Friday, July 5, 2013

Pave the way to all

"No way-in, entrance to foreigners", maybe we could say "aliens". I found this photo in FBfr. Revital Peretz's files quite a certain time ago. The social network systems and "buddy, pal, friend, contact conneting groups" make people often shy, backlaid, reluctant to share and answer adequately. The price of being alive, of being in our generation, of seeing and dealing with so many technical, spiritual, human tools and instruments should call us to more "humanity". As I was walking around in a mall at Boulogne-Billancourt (Paris suburb) two days ago, a place that is quite frequented by a lot of "middle-class" Jewish people, I bought a Diet Coke bottle at the Häagen Dazs shop. Two youths were working there on that day: a colored man and a youn gilr: tattooed and pierced, quite softly. My matushka asked me why I was smiling: in her neck, though she had nice long hair, the young girl had "engraved" a tattoo in Hebrew "אנשיות - humanity". Not really visible, but still. I could not miss it. We are used in jerusalem to get to the heart of anything very quickly. Due to some sense of security, care and definitely we are in a very young country, we get to things quickly and this is dynamic. I immediately spoke to the young lady who wanted to sell me some ice-cream, but I am more in Diet Coke... I said "hello" in Hebrew and she smiled back, very happy: she said that she hardly could speak Hebrew. I told her she had a special and nice tattoo in her neck. She got really happy and answered: "Wow, you saw it! Do you know what is written there?" - "Humanity". - "Yeah, gosh! you got it!" she replied, quite happy. she said she did not really know what the word means, but she got it tattooed in Hebrew because of her "backgrounds" she ascertained. "it is so cute that you got to that so quickly", she told me. I answered that she should learn Hebrew. She had made the tattoo in this Paris suburb and she was glad that, indeed, humanity makes sense in Hebrew. It does. sadly, but I may go back sometime there... I did not ask to take a picture of her neck. I have a lot of tattoos made in Israel. it is not kosher, but I conducted very interesting discussions on the subject with a retired Israeli ambassador to Europe, a specialist of tattooing in Israel at the present.

In Jerusalem, I know I would at once have taken a picture of this neck! But even in a context like a French suburban mall, it was difficult just because there were a lot of clients and the young girl was more likely to speak with me than to distribute the ice-creams... And her choice to get this word "printed" for always on he neck in Hebrew is catching.

We need humanity, being humane. Humane, the word is not that frequent in English. it is not that British or "tea time". Humane is Yiddish. In Yiddish "mentshlekh/מענטשלעך " is unique, just as "Yiddish" is unique and not evident: we are not called to reject anybody, to deny, to rebuke, but to enter something like being on a permanent "Dessine-moi un mouton/draw me a lamb, please" as "The Little Prince". Then to answer.
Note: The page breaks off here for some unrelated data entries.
{"compound": "ZrSi4C5", "space_group": "No. 82", "method": "HSE06@PBE", "theoretical band gap [eV]": 2.56}
{"compound": "LaTiO3", "space_group": "I4/mcm", "method": "DFT (r2SCAN)", "theoretical band gap [eV]": 0.00, "lab value": "LaTiO3 (orthorhombic perovskite, Pnma): band gap = 0.2 eV (Mott gap)"}
{"compound": "Ni9FeMn2", "space_group": "No. 65", "method": "DFT (LDA)", "theoretical band gap [eV]": 0.00}
{"compound": "PbHfBa2O6", "space_group": "No. 123", "method": "DFT (PBEsol)", "theoretical band gap [eV]": 0.50}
Calculated properties

According to DFT-r2SCAN, the InRhHfMg(100) surface (space group P4mm, no. 99) (terminated by a half-occupied layer of RhIn over MgHf) has an outer atoms move out from slab middle (Rh) of -0.28 Å and an outer atoms move out from slab middle (In) of 0.00 Å. According to DFT-r2SCAN, the ZrCaSiO5(110) surface (space group C2/c, no. 15) (terminated by O over CaSiO, O and O) has an outer atoms move out from slab middle (O) of -0.17 Å. At the r2SCAN+U level, the Rb2Ni(H2P2O7)2·2H2O(010) surface (space group P-1, no. 2) (terminated by a half-occupied layer of O over H and O) shows an outer atoms move out from slab middle (O) of -0.39 Å. At the DFT-r2SCAN level, the (100) surface of Al2MoO6 (space group P42/mnm) (ending in 3 O over Al2Mo) shows an outer atoms move out from slab middle (O) of 0.09 Å. According to r2SCAN+rVV10, the (010) surface of Sr2GeSe2S2 (space group Ama2) (ending in S over 2 Se, Ge, Sr, S and 2 Sr) has an outer atoms move out from slab middle (S) of 0.06 Å. According to r2SCAN+rVV10, the (0001) surface of BaB2S4 (space group R-3c) (ending in Ba over 3 S) has an outer atoms move out from slab middle (Ba) of -1.80 Å. According to DFT-r2SCAN, the NiLaSb2(100) surface (space group P4/nmm, no. 129) (terminated by NiLaSb2 over NiLaSb2) has an outer atoms move out from slab middle (La) of -0.12 Å and an outer atoms move out from slab middle (Ni) of -0.37 Å. At the DFT-r2SCAN level, the wurtzite-stannite copper cadmium germanium sulfide(110) surface (space group Pmn21, no. 31) (terminated by CdS over CuS) shows an outer atoms move out from slab middle (Cd) of -0.56 Å and an outer atoms move out from slab middle (S) of 0.06 Å. At the DFT-r2SCAN level, the barium dicarbide(10-1) surface (space group C2/c, no. 15) (terminated by C over Ba) shows an outer atoms move out from slab middle (C) of -0.19 Å. According to DFT-r2SCAN, the Ti9O2N4(11-23) surface (space group P-3c1, no. 165) (terminated by a half-occupied layer of O2N4 over 9 Ti) has an outer atoms move out from slab middle (N) of -0.32 Å and an outer atoms move out from slab middle (O) of -0.18 Å. According to DFT-r2SCAN, the CoTaGe(001) surface (space group Pnma, no. 62) (terminated by Co over Ge) has an outer atoms move out from slab middle (Co) of -0.23 Å. According to DFT-r2SCAN, the L21 InCu2La(100) surface (terminated by a half-occupied layer of Cu over LaIn) has an outer atoms move out from slab middle (Cu) of 0.20 Å.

At the RPBE level, TaN (Fm-3m) (in tension along [111], other stresses relaxed) (remark: not checked against measurements; in r2SCAN the structure is unstable, or nearly so, even before it's strained; another distortion may set in much earlier; earlier instabilities weren't tested) shows an ε_eng at peak tensile stress of 50 %.
According to PBEsol, Au (Fm-3m) (in tension along [111], other stresses relaxed) (remark: not checked against measurements; in r2SCAN an instability sets in before the peak) has an ε_eng at peak tensile stress of 17.5 %.
According to RPBE, SiO2 (P3_121, #152) (α-quartz phase, tensile loading in the [10-10] direction, remaining stresses relaxed to zero) (remark: not checked against measurements; another distortion may set in much earlier; the crystal gives way abruptly) has an ε_eng at peak tensile stress of 37.5 %.
According to r²SCAN, NiSi (Pnma, #62) (isostructural with MnP, axes chosen so that b < a < c, pulled parallel to [100], only the axial stress nonzero) (remark: not checked against measurements; not well converged with the k-mesh, so an early peak may not be real; the crystal gives way abruptly) has an ε_eng at peak tensile stress of 4.1 %.
According to RPBE, Ta (Im-3m, #229) (tensile axis ∥ [110], all other σij = 0) (remark: not checked against measurements; in r2SCAN an instability sets in before the peak) has an ε_eng at peak tensile stress of 35 %.
According to RPBE, SrTiO3 (Pm-3m) (cubic perovskite structure, in tension along [110], other stresses relaxed) (remark: not checked against measurements; in r2SCAN the structure is unstable, or nearly so, even before it's strained; earlier instabilities weren't tested) has an ε_eng at peak tensile stress of 40 %.
According to r²SCAN, TiSi2 (Fddd, #70) (C54 cell with b < a < c, [110] tension with full relaxation of lateral and shear stresses) (remark: not checked against measurements) has an ε_eng at peak tensile stress of 14.6 %.
At the RPBE level, Rh (Fm-3m) (in tension along [100], other stresses relaxed) (remark: not checked against measurements; in r2SCAN an instability sets in before the peak) shows an ε_eng at peak tensile stress of 30 %.
According to PBEsol, Al (Fm-3m, #225) (tensile axis ∥ [211], all other σij = 0) (remark: not checked against measurements; in r2SCAN an instability sets in before the peak) has an ε_eng at peak tensile stress of 17.5 %.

First-principles data

At the r²SCAN level, La2Ag2O2TeS [P4mm] shows a strongest infrared line of 284 cm-1, a strongest infrared line's intensity of 2723 km/mol, a total infrared intensity of 5825 km/mol and a highest polar longitudinal frequency of 518 cm-1. According to r2SCAN+U and HSE06, tetragonal spinel manganese(II,III) oxide has a strongest infrared line of 485 cm-1, a strongest infrared line's intensity of 2524 km/mol, a total infrared intensity of 4615 km/mol and a highest polar longitudinal frequency of 705 cm-1.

Computed values

1. orthorhombic niobium molybdenum vanadium sulfide Nb2MoVS8 (space group Pmm2), v(S)^0 (next to 2 Mo and 1 Nb), supercell of 24 atoms: r2SCAN+D3(BJ) density of states within about 0.4 eV of the Fermi level 0.343 states/eV per atom, spin polarisation near the Fermi level -25.99 %, net spin moment of the cell 4.699 μB, largest spin moment on one atom 1.234 μB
[a collision-limit estimate on ωB97M-V//PBE0-D3(BJ)] the gas-phase reaction GeH2Et2 → GeHEt2 + H (remark: not checked against measurements): log10 of the upper-bound first-order rate constant (s⁻¹) in the high-pressure limit at 200 °C = -21.9, log10 of the upper-bound first-order rate constant (s⁻¹) in the high-pressure limit at 300 °C = -15.1, log10 of the upper-bound first-order rate constant (s⁻¹) in the high-pressure limit at 400 °C = -10.3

{"compound": "Mo2PtNi", "space_group": "P4/mmm", "method": "r2SCAN meta-GGA", "mean atomic volume [Å3/atom]": 14}
{"compound": "Al₂Bi₂BaO₇", "space_group": "R32, #155", "system": "(0001) in-plane biaxial strain of +1.5%", "method": "MACE-MPA-0 (machine-learned potential)", "mean atomic volume [Å3/atom]": 19}
{"compound": "AlWTaTi", "space_group": "Pmmm, #47", "method": "DFT-LDA", "mean atomic volume [Å3/atom]": 16}
{"compound": "VSe₂", "space_group": "Pbca, #61", "method": "MACE-MPA-0 (machine-learned potential)", "mean atomic volume [Å3/atom]": 19}
{"compound": "RuGe2", "space_group": "C2/m", "system": "+0.5% uniaxial strain along [100]", "method": "DFT (PBEsol)", "mean atomic volume [Å3/atom]": 15}
{"compound": "InLiMg₂Se₄", "space_group": "Cm, #8", "method": "DFT (PBEsol)", "mean atomic volume [Å3/atom]": 26}
{"compound": "Nb₂MgB₆", "space_group": "P6/mmm, #191", "method": "BEEF-vdW", "mean atomic volume [Å3/atom]": 9}
{"compound": "Al5P3AsSb", "space_group": "R3m", "method": "DFT (PBEsol)", "mean atomic volume [Å3/atom]": 23}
Sn2Pt2S3Se5 in No. 156, In substitutional on Pt (next to 6 Se), site fraction 1/6 by rVV10 -> a 3.821 angstrom, length of lattice vector c 22.25 angstrom, average bond length at the dopant site (6 nearest neighbors) 2.766 angstrom, ΔV/V (per-atom volumes) 1.581 %
sanmartinite (ZnWO4), As substitutional on O (2-fold site), site fraction 1/16 by r2SCAN -> a 4.800 angstrom, lattice parameter b 7.104 angstrom, length of lattice vector c 4.818 angstrom, mean shortest interatomic distance from the doping site 2.356 angstrom, ΔV/V (per-atom volumes) 24.70 %
SnSe in No. 139 by r2SCAN -> a 4.269 angstrom, length of lattice vector c 13.04 angstrom, density ρ 5.525 g cm⁻³, average nearest-neighbor distance ⟨dNN⟩ 2.702 angstrom, minimum nearest-neighbour distance 2.702 angstrom; vs measured: SnSe (Pnma): density 6.18 g/cm³ (theoretical (fully dense) density)
Pd2AuAgSn4 in No. 164 by r2SCAN -> a 4.191 angstrom, length of lattice vector c 11.25 angstrom, density ρ 9.627 g cm⁻³, average nearest-neighbor distance ⟨dNN⟩ 2.758 angstrom, minimum nearest-neighbour distance 2.731 angstrom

crystal; symmetry; case; functional; remark; result
Ti2Pt2Pd; P4/mbm; Ir substituting for Pt, 1 in 12; DFT-PBEsol; -; substitution energy 0.23 eV
Sr2Ca2SbBiO; No. 107; (100) face, thickness t = 11.9 Å; DFT (r2SCAN); -; work function 3.09 eV
2H-tungsten disulfide; No. 194; point defect Zn_W, site fraction 1/8; HSE06+D3(BJ); doubtful; net spin moment of the cell 2 μB
Fe2Al3Si (iron aluminum silicide); No. 227; point defect Pt_Fe, site fraction 1/8; mTASK; doubtful; "spin polarisation near the Fermi level 8.03 %; largest spin moment on one atom 1.944 μB"
Ba2ScP2 (barium scandium phosphide); No. 15; point defect C_P, site fraction 1/12; DFT (r2SCAN); -; "lattice constant a 9.661 Å; lattice constant b 12.90 Å; lattice constant c 6.558 Å; mean distance from the doped site to its 2 nearest neighbours 2.157 Å; change in volume per atom -1.941 %"
Ca-Pd-In compound CaPd2In7; No. 139; (100) face, thickness t = 6.9 Å; HSE12; doubtful: it includes the strain energy of another functional's geometry; surface energy 0.78 J/m²
Ti-Pt compound Ti2Pt3; No. 63; -; DFT-PBEsol; -; lowest optical phonon at the zone centre (negative if imaginary) 62.54 cm⁻¹
Fe-Co-Pd compound FeCo3Pd2; No. 164; -; DFT-PBEsol; -; "lattice constant a 2.611 Å; lattice constant c 12.38 Å; density 10.12 g/cm³; mean distance to the nearest neighbour 2.518 Å; shortest distance between two atoms 2.431 Å"
HoCuS2 (holmium copper sulfide); No. 62; -; TASK; not the ground state; largest spin moment on one atom 3.797 μB
Mn2InTaO6 (manganese indium tantalum oxide); No. 146; neutral point defect Ta_In, 40-atom supercell, referenced to the pure elements; vdW-DF2; doubtful: it includes the strain energy of another functional's geometry; defect formation energy -1.97 eV
BaFeRhAs2 (barium iron rhodium arsenide); No. 119; neutral point defect Vac_Fe, cell size N_atoms = 25; PBEsol+DMFT; -; "largest lasting moment of a d shell in the paramagnet 0.446 μB; largest instantaneous moment of a d shell 1.880 μB"
Fe11Co; P-6m2; Al substituting for Fe (site 6 of 6), 9.09% Al; AM05; -; "density of states within about 0.4 eV of the Fermi level 1.502 states/eV per atom; spin polarisation near the Fermi level -21.54 %; net spin moment of the cell 24.68 μB; largest spin moment on one atom 2.497 μB"
Sc2CrPt9; P4/mmm; -; DFT (r2SCAN); -; "density of states within about 0.4 eV of the Fermi level 0.792 states/eV per atom; spin polarisation near the Fermi level 26.26 %; largest spin moment on one atom 3.315 μB"
AgZnTe2 (silver zinc telluride); No. 122; (110) face, thickness t = 8.8 Å; vdW-DF2; doubtful: it includes the strain energy of another functional's geometry; surface energy 0.29 J/m²
Nb-W-Mo compound NbW2Mo; -; (010) thin film, roughly 9 angstroms thick, using the ordered phase's crystallographic axes, outermost molybdenum atoms replaced by vanadium; hybrid DFT (HSE06); -; density of states within about 0.2 eV of the Fermi level 0.565 states/eV per atom
Al2Ga2BAs5; No. 160; neutral point defect B_Ga (site 1 of 2), 40-atom supercell, referenced to the pure elements; hybrid DFT (HSE06); doubtful: it includes the strain energy of another functional's geometry; defect formation energy 1.57 eV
| Compound | Space group | Method | Electron band mass [mₑ] |
|---|---|---|---|
| CsGeSbBr6 | P312 | r²SCAN+D3(BJ) | 0.70 |
| PtZnGe4N4 | P42/mcm | HISS | 1.44 |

DFT results

tetragonal LuTaO4 [P-4m2] by GW (G₀W₀@PBE) (remark: doubtful) -> calculated band gap 2.31 eV
Ag4In [P-6m2], +1.2% biaxial strain in the (0001) plane by PBEsol -> volume 18.2 Å³/atom
Be3MnAu3Hg [R3] by PBE -> density of states within about 0.4 eV of the Fermi level 0.304 states/eV per atom, largest spin moment on one atom 3.749 μB
rhombohedral HfSn3O8 [R-3m] by HSE06@PBE -> calculated band gap 3.50 eV
hexagonal SrHfZn6Ge3 [P-6] by PET-OMat-S (machine-learned potential) -> elastic constant C44 34.84 GPa
Ni by LDA -> density of states within about 0.2 eV of the Fermi level 1.683 states/eV per atom, mean Fermi velocity 2.818 10⁵ m/s, spin polarisation near the Fermi level -78.92 %, largest spin moment on one atom 0.630 μB [measured: ordered moment 0.6 μB (for Ni, reduced to saturation at 0 K)]
hexagonal Cs2ThF6 [P-62m] by SevenNet-0 (machine-learned potential) -> bulk modulus 40 GPa
InGaSeTe [P3m1], +1.5% shear strain between [0001] and [11-20] by PBE+D3(BJ) -> mean distance to the nearest neighbour 2.642 Å, shortest distance from Te to its first shell of neighbours 2.675 Å, longest distance from Te to its first shell of neighbours 2.805 Å
wurtzite GaSb, biaxially strained by +1% in the (0001) plane by PET-OMAD-S+D3(BJ) (machine-learned potential) -> volume 27.9 Å³/atom
tetragonal ordered Ta0.5Nb0.5Te4 [P422] by PET-OMat-S (machine-learned potential) -> elastic constant C44 8.73 GPa
tetragonal Sr2ScTaO6 [P4/mmm] by r2SCAN -> lattice constant a 4.045 Å, lattice constant c 8.174 Å, density 6.173 g/cm³, mean distance to the nearest neighbour 2.136 Å
monoclinic LaScO3 [C2/m], biaxially strained by -1% in the (100) plane by rSCAN -> calculated smallest direct gap 3.598 eV [measured: unstrained LaScO3 (Pnma): band gap 6.0 eV (onset of optical conductivity)]
tetragonal MnO2 [P42/mnm], in the unit cell of PtO2 by PBEsol -> magnetic moment 1.00 μB/atom
hexagonal CrWN2 [P63/mmc] by r2SCAN (remark: doubtful) -> density of states within about 0.2 eV of the Fermi level 0.548 states/eV per atom
monoclinic Ti3Si3C5 [Cm] by PBEsol -> mean distance from the Ti site to its 9 nearest neighbours 2.438 Å
rutile SnO2 [P42/mnm], biaxially strained by -0.8% in the (001) plane by PBE+D3(BJ) -> hole mass (harmonic mean over directions) 1.425 m_e, energy relative to the unstrained cell 1.588 meV/atom, mean in-plane stress, positive in tension -2.293 GPa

Q: What does HSE give for CaTiN2 in Pmmn?
A: The computed electronic band gap is 1.84 eV.

Task: estimate the HSE result for KUWO$_{6}$ in #74.
Answer: computed electronic band gap 2.53 eV

Task: estimate the r²SCAN result for Sc4NiCu in F-43m.
Answer: computed electronic band gap 0.00 eV

Task: estimate the r2SCAN+U+rVV10 result for AgCrCl$_{6}$ in #12.
Answer: computed electronic band gap 0.00 eV

Q: What does HSE give for C$_{2}$H$_{8}$N$_{2}$O$_{7}$V$_{2}$Zn$_{2}$ in #4?
A: The computed electronic band gap is 4.68 eV.

Task: estimate the r²SCAN result for V$_{3}$Rh$_{2}$Ir in #46.
Answer: computed electronic band gap 0.00 eV

Task: estimate the HSE result for Tl$_{4}$CrBr$_{7}$ in #12.
Answer: computed electronic band gap 0.15 eV

Task: estimate the r2SCAN+rVV10 result for RbLiLa$_{2}$Se$_{4}$ in #63.
Answer: computed electronic band gap 2.01 eV

Task: estimate the HSE result for NaB$_{12}$CP in #46.
Answer: computed electronic band gap 3.40 eV

Q: What does HSE give for Cs$_{3}$In$_{2}$Cl$_{9}$ in #167?
A: The computed electronic band gap is 4.94 eV.

Task: estimate the r²SCAN result for SrRbH2F in P4/mmm.
Answer: computed electronic band gap 3.14 eV

Q: What does r²SCAN give for Sr2Zn6Sn3 in P-62m?
A: The computed electronic band gap is 0.00 eV.

Task: estimate the HSE result for IrAgRb2Cl6 in Fm-3m.
Answer: computed electronic band gap 2.20 eV

Q: What does r²SCAN give for Ca$_{2}$PdGa$_{3}$ in #69?
A: The computed electronic band gap is 0.00 eV.

Task: estimate the HSE result for C$_{4}$H$_{9}$ClO$_{2}$S in #14.
Answer: computed electronic band gap 6.09 eV

Q: What does HSE give for Ca$_{2}$RuO$_{4}$ in #139?
A: The computed electronic band gap is 0.00 eV.

Task: estimate the r2SCAN+U+rVV10 result for K3HgMn2Cl9 in P-3m1.
Answer: computed electronic band gap 2.07 eV

Q: What does HSE give for SnSiP$_{3}$ in #62?
A: The computed electronic band gap is 0.00 eV.

Task: estimate the HSE result for CsAuSiS3 in C2/m.
Answer: computed electronic band gap 2.85 eV

Q: What does r2SCAN+rVV10 give for (NH$_{4}$)$_{2}$SnF$_{6}$ in #164?
A: The computed electronic band gap is 6.32 eV.

Q: What does HSE give for Ba$_{2}$PuO$_{5}$ in #15?
A: The computed electronic band gap is 2.70 eV.

Task: estimate the HSE result for Fe2Te3Se in Pm.
Answer: computed electronic band gap 0.00 eV

Task: estimate the HSE result for Tl$_{2}$CaCdF$_{6}$ in #123.
Answer: computed electronic band gap 5.47 eV

Task: estimate the r²SCAN result for Sm$_{3}$SbO$_{3}$ in #12 (remark: 4f levels left out).
Answer: computed electronic band gap 0.77 eV

Task: estimate the r2SCAN+rVV10 result for C$_{14}$H$_{10}$ClN$_{3}$S in #2.
Answer: computed electronic band gap 3.27 eV

Task: estimate the HSE result for C$_{8}$H$_{20}$Cl$_{4}$N$_{2}$Pb in #14.
Answer: computed electronic band gap 3.89 eV

Q: What does r²SCAN give for Na$_{2}$Sr$_{3}$PbO$_{6}$ in #12?
A: The computed electronic band gap is 2.04 eV.

Task: estimate the HSE result for K$_{2}$CdSi in #63.
Answer: computed electronic band gap 0.42 eV

Task: estimate the HSE result for C7H4BrNO3 in P21/c.
Answer: computed electronic band gap 3.48 eV

Q: What does r²SCAN give for ZrPdCuAl in #186?
A: The computed electronic band gap is 0.00 eV.

Q: What does HSE give for Na$_{3}$Sr$_{3}$SbAs$_{2}$ in #189?
A: The computed electronic band gap is 1.45 eV.

Task: estimate the HSE result for BaAg2VS4 in I222.
Answer: computed electronic band gap 0.42 eV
Calculated properties

Formula	Symmetry	System	Method	Magnetic-ion contribution to the states at the poorer edge of the DMFT gap (0 if there is no gap or a wide band sets it) [%]
Zr2VFe3	P63/mmc	double counting: fixed, bands: r2scan, kelvin: 600	r²SCAN+DMFT at 600 K with a fixed double counting	0.00
YFe2GeSi	I4mm	double counting: fixed, bands: r2scan, kelvin: 600	r²SCAN+DMFT at 600 K with a fixed double counting	0.00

First-principles data

At the HSE06 level, AlSi5B23 (P1) shows a calculated direct band gap of 2.26 eV.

Simulation summary

crystal; space group; theory; result
InGa5B2P8; R3m, No. 160; PET-OMat-S (machine-learned potential); "Hill-averaged shear modulus GH 49.10 GPa; E_Hill 122.8 GPa; elastic constant C11 142.3 GPa; elastic constant C12 47.33 GPa; elastic constant C13 43.01 GPa; elastic constant C33 194.5 GPa"
Au2SiSe3; Cmc2_1, No. 36; PET-OMAD-S (machine-learned potential); "Hill-averaged shear modulus GH 9.56 GPa; E_Hill 24.29 GPa; Poisson's ratio (Hill) 0.271; polycrystalline longitudinal elastic wave velocity vl 2.031 km s⁻¹; shear sound speed (polycrystalline) 1.139 km s⁻¹; θD^el 129.5 K"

Simulation summary

Formula; Symmetry; System; Method; Formation enthalpy [eV]
monoclinic ScLuSi2O7; C2; neutral Lu self-interstitial (Lu_i), 33-atom supercell, referenced to the pure elements; PBE; 3.81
r2SCAN+rVV10 run on monolayer of GeS isostructural with SnS, non-polar counterpart constrained to the polar unit cell, with -4% strain applied biaxially (remark: not checked against measurements; the gap closes away from the polar form, so it's sensitive to the k-mesh) finished: total energy with respect to the polar structure = 671.71 meV per 4-atom cell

Answering can make it discomfy, unconventional or beyond all conventional standards.

I often send some pictures (flowers, landscapes,...) to some Facebook friends. Both men and women. Or ask how they feel. Males as females would be astounded, they click and go. Some women who are into "introspection" can't leave their own page to drop a "hello friend answer". Of all Facebook contacts that I have, few finally came to meet at Jaffa Gate or in the Old City. They would hardly come to any otehr place in Jerusalem because the process is the same as on the picture above "strangers, foreigners are aliens and we are such so far we are at pains with taming".

Interestingly, the social networks allow Jewish Israelis and Palestinians or Arabs to share and discuss.
We are in a process of "hyper overspeeding process of self-hedonistic behaviors". after World War II, "hedonism" came to Europe and hardly to Israel because the survivors had to fight for the existence of a reality that still is hardly recognized. But the Jewish tradition is very "incarnated". it focuses on bodily, physical, mental, reflective and human veracity of life. So why are we so shy? Or as Viktor Frankl stated, overcoming death compulsorily leads us to be humane.